Data management and Machine Learning -- Picking off Feature Engineering

Over the last few years, there have been many interesting efforts from the data management research community to support various kinds of machine learning workloads on large data sets. Projects like MLBase, MADLib, SystemML, ScalOps on Hyracks, as well as systems like Spark, Mahout, have surfaced many interesting ideas.

I think a recent line of work in the database community that focuses on the "feature engineering" phase of a machine learning project is particularly promising. Brainwash, outlined at CIDR in 2013 and Columbus, described at SIGMOD this year argue that the "feature engineering" pipeline that needs to be built to feed any particular learning algorithm tends to take up the majority effort in any machine learning project. In fact, I've heard many practitioners estimate the feature engineering and "pipeline work" to consume about 90% of the resources (time, people) in a machine learning project. This includes getting all the features together in one place, gathering statistics about the features, possibly normalizing them, and making sure any transformations applied correctly before handing it over to the learning algorithm.

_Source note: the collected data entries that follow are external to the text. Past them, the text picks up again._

First-principles data

β-SnSe (Cmcm); HSE06@PBE; computed E_gap: 0.54 eV [experimental value: SnSe (phase not stated): band gap 0.9 eV (indirect, bulk)]
α-gallium(III) oxide (R-3c); PBEsol; computed E_gap: 2.35 eV [experimental value: band gap 5.1 eV (α, corundum)]
LaOBiS₂, two-dimensional (2D) nanosheet, biaxial in-plane strain ε = +2%; RPBE; computed E_gap: 0.95 eV
Li₄TiCO₆ (C2), (001) plane strained biaxially by -2%; LDA; computed E_gap: 4.22 eV
Zr₃Co₃Ge₂Si (P-6); RPBE; computed E_gap: 0.00 eV
ordered Ga₀.₇₅Al₀.₂₅As (P3m1), ε_[0001] = -0.75%, uniaxial; GW (G₀W₀@PBE); computed E_gap: 1.33 eV [experimental value: Ga0.75Al0.25As (alloy, F-43m): band gap 1.81 eV (film, 300 K, direct, reflectivity)]
K5Sr2Sb3 (I4/mmm); PBE0; computed E_gap: 1.68 eV
gallium vanadate (GaVO₄) (P-42₁m); GW (G₀W₀@PBEsol); computed E_gap: 1.94 eV
CuTiPSb (P3m1), at 2 GPa; LDA; computed E_gap: 0.00 eV
ZrSiS₄ (Cmmm); PW91; computed E_gap: 0.00 eV
Sc3MnBC3 (Cm); PBE; computed E_gap: 0.00 eV
TiMoCN (P3m1), -1% uniaxial strain along [1-100]; LDA; computed E_gap: 0.00 eV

Columbus  provides a library of functions in R to build up a feature selection pipeline. In return for expressing the feature selection workflow using the interface provided by this library, Columbus promises several optimizations by reasoning about 1) user-specified error tolerance, 2) sophistication of learning task, and 3) amount of reuse. In experiments, the naive execution strategy was more than an order of magnitude slower than the plan Columbus picked for the program. The optimizations exploit well-known opportunities -- view materialization from databases, sophisticated sampling of input data (constrained by target accuracy) to reduce overall work, and using QR factorization to solve repeated least-squares problems efficiently.

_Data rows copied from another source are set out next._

DFT results

[LDA] antiperovskite Ti3InC (remark: without LO-TO splitting): highest Γ-point phonon frequency = 677 1/cm
[GGA-PBE] antifluorite Li2S (Fm-3m) (remark: without LO-TO splitting): highest Γ-point phonon frequency = 374 1/cm; vs lab value: highest zone-centre phonon = 373 cm⁻¹ (powder, Raman spectroscopy)
[MACE-MPA-0 (machine-learned potential)] Ru2GeHf (P4/mmm, No. 123) (remark: without LO-TO splitting): highest Γ-point phonon frequency = 229 1/cm
[GGA-PBEsol] rhombohedral tetraaluminium tricarbide (R-3m, No. 166), -2.4% equibiaxial strain in (0001) (remark: without LO-TO splitting): highest Γ-point phonon frequency = 853 1/cm; vs lab value: unstrained Al4C3 (R-3m): highest zone-centre phonon = 864.4 cm⁻¹ (powder, Raman)
[PET-OMAD-S (machine-learned potential)] cubic dimagnesium stannide (remark: without LO-TO splitting): highest Γ-point phonon frequency = 211 1/cm; vs lab value: highest zone-centre phonon = 221 cm⁻¹ (antifluorite, ceramic, 300 K, Raman spectroscopy)
[EAM (force field)] ω-Zr (P6/mmm) (remark: without LO-TO splitting): highest Γ-point phonon frequency = 196 1/cm
[GGA-PBEsol] Ba2Si (Pnma) (remark: without LO-TO splitting): highest Γ-point phonon frequency = 216 1/cm
[GGA-PBE] cubic lithium iodide (remark: without LO-TO splitting): highest Γ-point phonon frequency = 118 1/cm; vs lab value: LiI (Fm-3m): highest zone-centre phonon = 144 cm⁻¹ (film, far-infrared transmission)
[GGA-PBEsol] rock-salt PbSe (Fm-3m) (remark: without LO-TO splitting): highest Γ-point phonon frequency = 50 1/cm; vs lab value: zone-centre TO phonon = 44 cm⁻¹ (300 K)
[LDA] CaCu5 (P6/mmm), on the lattice of SrCu5 (remark: without LO-TO splitting): highest Γ-point phonon frequency = 265 1/cm
[MACE-MPA-0 (machine-learned potential)] Ta2Mo2CN (I-4m2, No. 119) (remark: without LO-TO splitting): highest Γ-point phonon frequency = 454 1/cm
[PET-OMAD-S (machine-learned potential)] PbFCl-type BaFI (remark: without LO-TO splitting): highest Γ-point phonon frequency = 234 1/cm
[PET-OMAD-S (machine-learned potential)] zinc-blende boron monoarsenide (remark: without LO-TO splitting): highest Γ-point phonon frequency = 688 1/cm; vs lab value: highest zone-centre phonon = 698 cm⁻¹ (zinc blende, single crystal, 294 K, Raman spectroscopy)
[PBE+D3(BJ)] CsCl-type MgAg, +3% equibiaxial strain in (001) (remark: doubtful: the k-mesh, or the interpolation on it, may be too coarse; without LO-TO splitting): highest Γ-point phonon frequency = 208 1/cm
[MACE-MPA-0 (machine-learned potential)] RhIrAl2 (P4/mmm, No. 123) (remark: without LO-TO splitting): highest Γ-point phonon frequency = 387 1/cm
[GGA-PBEsol] stannic sulfide (I-42d, No. 122) (remark: without LO-TO splitting): highest Γ-point phonon frequency = 347 1/cm; vs lab value: SnS2 (P-3m1): highest zone-centre phonon = 339 cm⁻¹ (single crystal, room-temperature far-infrared reflectivity)
[GGA-PBEsol] AlBP2 (P-4m2), at 20 GPa (remark: without LO-TO splitting): highest Γ-point phonon frequency = 746 1/cm
[GGA-PBEsol] NiRuAl (P3m1, No. 156), in the unit cell of NiCuAl (remark: without LO-TO splitting): highest Γ-point phonon frequency = 409 1/cm
[GGA-PBEsol] ordered Al0.5Ga0.5P (P-4m2, No. 115) (remark: without LO-TO splitting): highest Γ-point phonon frequency = 434 1/cm
[PET-OMAD-S (machine-learned potential)] L12 ScGa3 (Pm-3m, No. 221), -1.5% equibiaxial strain in (111) (remark: without LO-TO splitting): highest Γ-point phonon frequency = 263 1/cm
[GGA-PBEsol] LiAlSi (F-43m) (remark: without LO-TO splitting): highest Γ-point phonon frequency = 372 1/cm
[GGA-PBEsol] rock-salt potassium hydride (remark: doubtful; without LO-TO splitting): highest Γ-point phonon frequency = 470 1/cm
[LAK] YAg2Sn (Fm-3m, No. 225) (remark: without LO-TO splitting): highest Γ-point phonon frequency = 148 1/cm
[PET-OMAD-S (machine-learned potential)] Lu (P63/mmc) (remark: without LO-TO splitting): highest Γ-point phonon frequency = 112 1/cm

There are some (non-technical) flaws in the paper -- while some enterprise feature-engineering workloads may look like what they outline, things look very different in internet companies that repeatedly solve learning problems on large datasets. (Besides, R is often not the tool of choice for large learning problems, so this is a bit of a random nit.)  For ad-hoc machine learning tasks in enterprise settings, I can see this being a reasonable fit. Also with Columbus, are you still writing your feature-engineering code in R if you're using the library functions provided? You have to pass in selection predicated in strings parsed/interpreted by Columbus -- you're now limited not by what you can do in R, but what support is built into Columbus for feature engineering. Is this expressive enough to be broadly useful without having to hack up the R parser? (On a side-note, a DSL friendly language like Scala might offer some nice advantages here, but then you're no longer in an R console.)

I do think the choice of focusing on the feature-engineering workflow is brilliant, and perhaps the place where the data management community can add the most value. Broader "declarative framework for machine learning" approaches are riskier (even when they make the sensible choice of doing a domain specific language in a DSL-friendly host-language) and may take much longer to have an impact. I'm excited to see where this line of research leads.

I'd recommend reading the Columbus paper. It won SIGMOD's best paper, and is a fun read. There are several ideas here that might be broadly useful to the more ambitious systems that are trying to support full fledged machine learning workflows.